YOUR TASK: In the passage on the owl, where has one pair of Barn Owls lived for years?

READING PASSAGE:
------------------------------------------------------------------------

THE OWL, BIRD OF NIGHT


"Granny"—a portrait of a half-grown Barn Owl

THERE is not a tumble-down barn in the country that does not shelter good material for a naturalist's note-book. Take it all in all the old shacks are the most productive. If there is a hole and a snug corner some wren or bluebird has likely climbed in and built a home. If it be near town some English sparrow has perhaps been living there all winter, and, at the first sign of spring, has begun carrying in grass and sticks. Or, if the barn is very shaky and leaky, it may make a home for an owl.

The Barn Owl (Strix pratincola) is not hard to please when he needs a nesting place. He takes the steeple of a church, an old hollow sycamore along the creek, or a cave in the mountains. I know of one pair that has lived for years in the tower of a court-house. The town clock just below the nest must have been a nuisance at first during the day-sleep, but it was likely taken as something that could not be helped, as we take the clang and rumble of the street-cars under our windows at night.

Years ago our nearest neighbor got a pair of pigeons, sawed two holes up in the corner of his barn and nailed up a soap box for them. The pigeons disappeared one day and the next spring a pair of barn owls moved in. That was seven or eight years ago, but the old dusty box in the gable is still rented to the same pair. I have no doubt they will stay as long as the barn lasts.

------------------------------------------------------------------------

ENTRIES SHOWN:

DFT results

At the SevenNet-0 (machine-learned potential) level, LuGa3SiGe3O14 (C2/m) (remark: doubtful: the cell and its end members may not have kept one structure) shows a mixing energy relative to Lu₄SiGe₃O₁₄ and Ga₄SiGe₃O₁₄ in the R3̄m structure of -7.436 meV atom⁻¹.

Computed values

compound; space group; system; functional; remark; result
CuAu-ordered CuInS2; P-4m2; Re substituting for In, 1 in 8; B3LYP; -; calculated energy gap between occupied and unoccupied states 1.059 eV
tetragonal Mg6LaIn2; P4/mmm, tetragonal; neutral vacancy on the La sublattice (V_La), 36-atom cell, chemical potentials of the pure elements; HSE06 hybrid DFT; doubtful: it includes the strain energy of another functional's geometry; formation energy 3.54 eV
WRh3; P63/mmc; Sn substituting for W, 1 in 6; r2SCAN meta-GGA; -; N(E) within ~0.4 eV of E_F 0.681 states/eV per atom
Ru3CoAl4; -; (100) slab, approx. thickness: 8 Å, orientation: {110} (parent cubic basis), substitution: Cu for outermost Al; HSE06 hybrid DFT; -; "N(E) within ~0.2 eV of E_F 0.230 states/eV per atom; spin polarization near E_F -15.91 %; maximum local spin moment 2.030 Bohr magnetons"
Sn3TeSe3; P21/m; (001) surface, 11.6 Å film; r2SCAN meta-GGA; -; work function 4.59 eV
monoclinic Ca2Ag7AuP4; Pm, monoclinic; -; r2SCAN meta-GGA; -; "mean interatomic distance between silver and its 9 nearest neighbouring atoms 2.830 Å; mean interatomic distance between gold and its 9 nearest neighbouring atoms 2.860 Å"
scheelite-type CaMoO4; -; Ge incorporated on the O sublattice (Ge_O), 1 of 16 replaced; PBEsol+DMFT; -; "largest screened d-shell local moment in the paramagnetic phase 0.158 Bohr magnetons; maximum instantaneous local moment of a d shell 1.601 Bohr magnetons"
tetragonal ordered Sn0.8Ge0.2Te; I4, tetragonal; (100) slab, 14.7 Å thick layer; DFT-LDA; doubtful: it includes the strain energy of another functional's geometry; surface energy γ 0.36 J/m2
monoclinic Mg2AuGa2; C2/m, monoclinic; Al incorporated on the Mg sublattice (Al_Mg) (9-fold site), 1 of 12 replaced; r2SCAN meta-GGA; -; "unit-cell edge length a 9.792 Å; length of lattice vector b 3.611 Å; lattice parameter c 11.19 Å; avg. dopant–NN distance (9 neighbors) 2.927 Å; relative change in volume per atom -0.551 %"
FePt2Ni; -; (100) slab, around 9 angstroms thick, outermost iron swapped out for ruthenium; HLE17; -; net magnetic moment μ 1.11 μB/atom
chalcopyrite CuAlTe2; -; Zn incorporated on the Cu sublattice (Zn_Cu), 1 of 8 replaced; PET-OMat-S (machine-learned potential); -; substitution energy 0.14 eV
trigonal SnGe14C; P3m1, trigonal; neutral vacancy on the C sublattice (V_C), 64-atom host supercell; r2SCAN meta-GGA; -; "average outward displacement of the defect's nearest neighbors -0.508 Å; maximum displacement of a host atom from its unrelaxed position 0.513 Å"
cubic ScPtAgZn; F-43m, cubic; (110) slab, 9.0 Å thick layer; DFT (PBEsol); doubtful; N(E) within ~0.2 eV of E_F 0.480 states/eV per atom
VMoF6; R-3; (10-10) surface, 7.4 Å film; HSE06 hybrid DFT; -; calculated band gap 1.65 eV
triclinic MgBi2F12; P-1, triclinic; -; r2SCAN+D3(BJ); -; "unit-cell edge length a 5.035 Å; length of lattice vector b 5.452 Å; lattice parameter c 8.666 Å"
monoclinic Hf2CuGe; P2_1/m, monoclinic; (001) slab, 14.0 Å thick layer; HSE06 hybrid DFT; -; work function 3.41 eV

------------------------------------------------------------------------

RESPONSE: In the tower of a court-house.